STEPANAKERT, July 20 (Reuters) - Bako Saakyan, a former security chief, has won 85 percent of the votes in a leadership election in the Azeri breakaway region of Nagorno-Karabakh, the central election commission said on Friday.

The data is preliminary and final results will be announced later on Friday.

Karabakh declared independence from Azerbaijan in the 1990s but no country has recognised it. The 46-year-old Saakyan says he wants full independence for the enclave from Azerbaijan, and has vowed to make the sliver of land and its 140,000 people "an example of democratic rule".

"I like Saakyan's programme because he promised to raise pensions and give financial assistance to people," said 66-year-old Shura Sachinyan, an ethnic Armenian refugee.

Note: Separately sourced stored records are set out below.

Calculated properties

compound; symmetry; system; method; density of states within about 0.4 eV of the Fermi energy [states/eV per atom]
BaFeRhP2; I-4m2; neutral Rh-on-Fe antisite, 25-atom cell; GGA-PBEsol; 0.506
{"formula": "YUO4", "sg": "R-3m, #166", "xc": "r2SCAN meta-GGA", "atomic volume [Å³/atom]": 12.8}
{"formula": "Pd4ZnAs", "sg": "Pnma, #62", "xc": "r2SCAN meta-GGA", "modulus of rigidity [GPa]": 29, "Young's modulus of elasticity [GPa]": 83}
{"formula": "Na2Pd9Hg", "sg": "P4/mmm", "case": "(110) surface", "xc": "r2SCAN meta-GGA", "work function Φ [eV]": 4.12}
{"formula": "Fe6BAs2", "sg": "P-62m, #189", "xc": "r2SCAN meta-GGA", "enthalpy of formation [eV/atom]": -0.07}
{"formula": "Mn4V2O9", "sg": "P-3c1, #165", "xc": "r2SCAN+U", "net magnetic moment μ [μB/atom]": 0.00}
{"formula": "orthorhombic MgB12C2", "xc": "HSE06 hybrid DFT", "theoretical direct band gap [eV]": 3.11}
{"formula": "MgSc5Nb6O24", "sg": "P-1, #2", "xc": "r2SCAN meta-GGA", "remark": "the magnetic order is undecided", "maximum atomic magnetic moment μ_max [μ_B]": 0.73, "magnetization [T]": 0.03, "energy gain of the FM state over the most stable alternative spin configuration [meV per magnetic atom]": 0.0}
{"formula": "PoO(TeO3)", "sg": "Pca21, #29", "xc": "r2SCAN+rVV10", "density [g/cm^3]": 7.39, "formation energy ΔEcp relative to the most competing phases [meV atom⁻¹]": 20, "E_coh per atom [eV/atom]": 3.85}
{"formula": "K2Ba3Hf2O5ClF5", "sg": "P4mm, #99", "xc": "r2SCAN+rVV10", "atomic volume [Å³/atom]": 17.2}
{"formula": "Ag16PdTa14WO48", "sg": "R-3, #148", "xc": "r2SCANh", "enthalpy of formation [eV/atom]": -2.09}
{"formula": "Mn3Rh4PdAgIn3", "sg": "P4/nmm, #129", "xc": "r2SCAN meta-GGA", "density [g/cm^3]": 9.89, "formation energy ΔEcp relative to the most competing phases [meV atom⁻¹]": 8, "E_coh per atom [eV/atom]": 4.26, "DOS at the Fermi level [per eV per atom]": 0.25}
{"formula": "PaIrSn", "sg": "F-43m, #216", "xc": "r2SCAN meta-GGA", "net magnetic moment μ [μB/atom]": 0.00}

cubic perovskite KNbO$_3$ | DFT (PBE) | compression modulus 175 GPa [measured: KNbO3 (Amm2): bulk modulus = 142 GPa (high-pressure X-ray diffraction)]
cubic CsF$_3$Mn | DFT (PBEsol) (remark: not the ground state) | compression modulus 70 GPa
CdZn3S3Se (Cm) | DFT (PBE) | compression modulus 61 GPa
Si$_4$Ti$_3$Zr (#6) | PET-OMat-S (machine-learned potential) | compression modulus 142 GPa
LuPd2 (I4/mmm) | PET-OMat-S (machine-learned potential) | compression modulus 110 GPa
S$_7$SeZr$_4$ (#160) | PET-MAD-S 1.6 (machine-learned potential) | compression modulus 43 GPa
As$_3$GaIn$_3$N (#25) | PET-OMAD-S (machine-learned potential) | compression modulus 68 GPa
Al$_3$AsSb$_2$ (#8) | PET-OMat-S (machine-learned potential) | compression modulus 54 GPa
antiperovskite CFe$_3$Zn | PET-OMat-S (machine-learned potential) | compression modulus 172 GPa
Ir$_3$NiSi$_4$ (#6) | SevenNet-0 (machine-learned potential) | compression modulus 170 GPa
wurtzite InN (#186) | DFT (PBE) | compression modulus 121 GPa [measured: bulk modulus = 139 GPa (wurtzite, from measured elastic constants)]
AlAsBN (#187) | DFT-LDA | compression modulus 81 GPa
r2SCAN+rVV10 run on Ag2MgSiS4 in I-42m, (001) surface (remark: may be polar) finished: specific surface energy = 1.3 J/m^2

crystal & space group & system & theory & remark & calculated band gap [eV] & experiment \\
\hline
1T-SnS2 & - & - & sX-LDA & - & 1.91 & band gap 2.25 eV (2H polytype, hexagonal layered, single crystal, 300 K, FTIR optical absorption) \\
defect chalcopyrite CdGa2Te4 & #82 & on the lattice of MgGa2Te4 & DFT (PBEsol) & - & 1.13 & - \\
Rh3Pt3Au2Zn4 & #139 & - & HISS & - & 0.00 & - \\
CsLiGeF6 & P312 & -3% biaxial strain in the (0001) plane & hybrid DFT (HSE06) & - & 8.52 & - \\
Zn2SnGeO6 & #146 & - & r2SCAN+rVV10 & - & 2.60 & - \\
Li2BaI4 & C2/m & - & hybrid DFT (HSE06) & doubtful: two programs disagree under PBEsol & 4.98 & - \\
Al7PSb6 & I-4m2 & - & M06-2X & - & 3.35 & - \\
Hf4TaW3Si4 & I-42m & -2.25% biaxial strain in the (001) plane, other dimensions held & DFT-LDA & - & 0.00 & - \\
LiCd2GaS4 & #121 & +3% biaxial strain in the (001) plane, other dimensions held & HSE03 & - & 2.67 & - \\
Fe2IrZn & #123 & - & hybrid DFT (HSE06) & - & 0.00 & - \\
Ag2ZnGeS3Te & #8 & - & DD-r2SCANH & - & 1.20 & - \\
Sc4GeSe2O & #10 & - & hybrid DFT (HSE06) & - & 0.00 & - \\
hexagonal Li3P & - & at 3 GPa & DFT (PBEsol) & - & 0.51 & - \\
ilmenite-type MgGeO3 & - & +1% uniaxial strain along [0001] & ωB97X & - & 11.07 & unstrained MgGeO3 (Pbca): optical gap 5.68 eV (polycrystal, 295 K, diffuse reflectance) \\
NaSr2InI6 & #146 & - & HISS & - & 4.10 & - \\
C2H3HgClN & P21/m & - & rVV10 & - & 0.00 & - \\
Calculated properties

| Formula | Symmetry | System | Theory | Result |
|---|---|---|---|---|
| MnTi2S6 | P-3m1, #164 | (0001) surface, S termination above Ti, S, S and Mn | r2SCAN+rVV10 | outer atoms move out from slab middle (S) 0.00 Å |
| SnV4O12 | C2, #5 | (001) surface, O termination above a half layer of V and O | r2SCAN meta-GGA | outer atoms move out from slab middle (O) 0.16 Å |
| C15 ZrZn2 | Fd-3m, #227 | (100) surface, a half layer of Zr termination above 2 Zn | r2SCAN meta-GGA | outer atoms move out from slab middle (Zr) -0.25 Å |
| MgHg4S5 | I-4m2, #119 | (1110) surface, MgHg4S5 termination above MgHg4S5 | r2SCAN+rVV10 | outer atoms move out from slab middle (S) 0.17 Å; outer atoms move out from slab middle (Mg) -0.47 Å |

Calculated properties

We ran r2SCAN+rVV10 on TlCaSbI6 (P312) and found that its 6s-projected electron count per Tl site in the occupied bands is 2.0, its Tl 6s-band center vs. VBM (occupied states) is -4.13 eV, its 6p-projected electron count per Tl site in the occupied bands is 1.0, its 5s-projected electron count per Sb site in the occupied bands is 2.0, its Sb 5s-band center vs. VBM (occupied states) is -8.26 eV and its 5p-projected electron count per Sb site in the occupied bands is 2.4.

When C4H10K2O12P4Zn2 (P-1) is calculated with r2SCAN+rVV10, the calculated minimum direct band gap is 5.53 eV.

We ran r2SCAN+rVV10 on C13H16O4 (P21, no. 4) and found that its me* along a is 6.0 m_0 and its electron effective mass along b is 8.4 m_0.

When La2Ir (P42/mnm) is calculated with r²SCAN, the La 5d projected DOS at the Fermi level (states/eV per La atom) is 0.80, the La 4f projected DOS at the Fermi level (states/eV per La atom) is 0.074 and the Ir 5d projected DOS at the Fermi level (states/eV per Ir atom) is 0.10.

We ran r²SCAN on MgAuGa (Pnma, no. 62) and found that its average Bader volume of Mg is 6.4 Å^3, its average Bader volume of Au is 30.4 Å^3 and its average Bader volume of Ga is 17.3 Å^3.

We ran r²SCAN on Pa2AsON (P3m1, no. 156) and found that its real relative permittivity (n² − k²) at 633 nm is 12 and its imaginary part of the relative permittivity at 633 nm is 5.2.

We ran r2SCAN+rVV10 on CuSe6Br2 (P-1, no. 2) and found that its average Bader volume of Cu is 12.8 Å^3, its average Bader volume of Se is 26.0 Å^3 and its average Bader volume of Br is 31.9 Å^3.

When LaRhPtP (P4/nmm, no. 129) is calculated with r²SCAN, the imaginary part of the interband dielectric function at 3 eV is 14 and the imaginary part of the interband dielectric function at 5 eV is 9.2.

We ran r2SCAN+U+rVV10 shifted to the HSE06 gap on LiTl3Co2Cl8 (P-3m1, no. 164) and found that its direct absorption onset at α = 1 μm⁻¹ is 4.31 eV, its calculated energy difference ΔE (absorption onset minus band gap) is 0.08 eV, its direct absorption onset at α = 10 μm⁻¹ is 4.85 eV, its α at 589 nm (direct transitions only) is 0.00 per μm and its photovoltaic efficiency limit of a 0.5 μm film from direct optical transitions is 0.0 %.

When CsCaBiCl6 (P312) is calculated with r2SCAN shifted to the HSE06 gap + SOC, the direct absorption onset at α = 1 μm⁻¹ is 3.91 eV, the calculated energy difference ΔE (absorption onset minus band gap) is 0.02 eV, the direct absorption onset at α = 10 μm⁻¹ is 3.95 eV, the α at 589 nm (direct transitions only) is 0.00 per μm and the photovoltaic efficiency limit of a 0.5 μm film from direct optical transitions is 0.1 %.

When Ca2Rh4IrB4 (Fmmm, no. 69) is calculated with r²SCAN, the imaginary part of the interband dielectric function at 3 eV is 12 and the imaginary part of the interband dielectric function at 5 eV is 7.1.

When La3ScO6 (Cmc21, no. 36) is calculated with r²SCAN, the K0 is 117 GPa.

We ran HSE06 on AcCoN3 (C2/m) and found that its calculated band-gap energy is 1.60 eV.

When C10H16N4O9Pb (P-1) is calculated with r2SCAN+rVV10, the electric field gradient Vzz at Pb is -5.45 ×10²¹ V/m² and the EFG asymmetry (Pb) is 0.50.

We ran r²SCAN on Y4CuZn2Ga (R-3m) and found that its unscreened Drude plasma frequency ħω_p is 3.81 eV, its energy of the lowest plasmon mode is 12.95 eV, its αs (opaque sample) is 48 %, its daylight transmittance of a 10 nm film is 26 %, its spectral width of the hyperbolic regime is 0.00 eV and its average interband dielectric loss factor ε″ over the 800–2500 nm band is 14.

When BaNi2In5 (Immm, no. 71) is calculated with r²SCAN, the resistivity–mean free path product along the worst axis is 27.4 ×10⁻¹⁶ Ω m².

Computed values

GGA-PBEsol gives Cu12AlZnBi2 (P-6m2) a theoretical Eg of 0.00 eV.
PET-OMAD-S+D3(BJ) (machine-learned potential) predicts that Si2GeN4 (P21/m) (+2% uniaxial strain along [010]) has a strain energy Es of 5.716 meV atom⁻¹ and a uniaxial stress σ (positive in tension) of 8.278 GPa.
PBE0 gives Cs2TiCl6 (Fm-3m) (at 1.5 GPa) a theoretical Eg^dir of 4.352 eV.
PBE+D3(BJ) predicts that WMoN2I2 (P-6m2, no. 187) (under an applied pressure of 5 GPa) has an electronic density of states near the Fermi level (within about 0.2 eV) of 0.385 states/eV per atom.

Muslim Azerbaijan, which lost control of Nagorno-Karabakh after a war against Armenia in the early 1990s, has denounced the election as illegal under international law.

Analysts said the vote could be used by the ethnic Armenian enclave to affirm independence from Azerbaijan.

Karabakh leader Arkady Gukasyan, who is stepping down after holding the post for two five-year terms, has tried to make a parallel with the Serbian province of Kosovo, saying that if Kosovo gets independence then Karabakh should have it too.

The election was largely personality driven. Saakyan's main rival, the 39-year-old Masis Mailyan, who also wants full independence, has won just over 12 percent of the vote, the preliminary data showed.

The commission said turnout had been around 77 percent.

Many of the Azeri minority fled during fighting which killed more than 35,000 people before a ceasefire was brokered in 1994. The region is now populated almost entirely by ethnic Armenians, who enjoy Christian Armenia's backing.

Armenian President Robert Kocharyan is a former leader of Nagorno-Karabakh.

Mailyan said he hoped eventual international recognition of Kosovo, populated mainly by ethnic Albanians, will create an important precedent leading to officially accepted independence for Karabakh.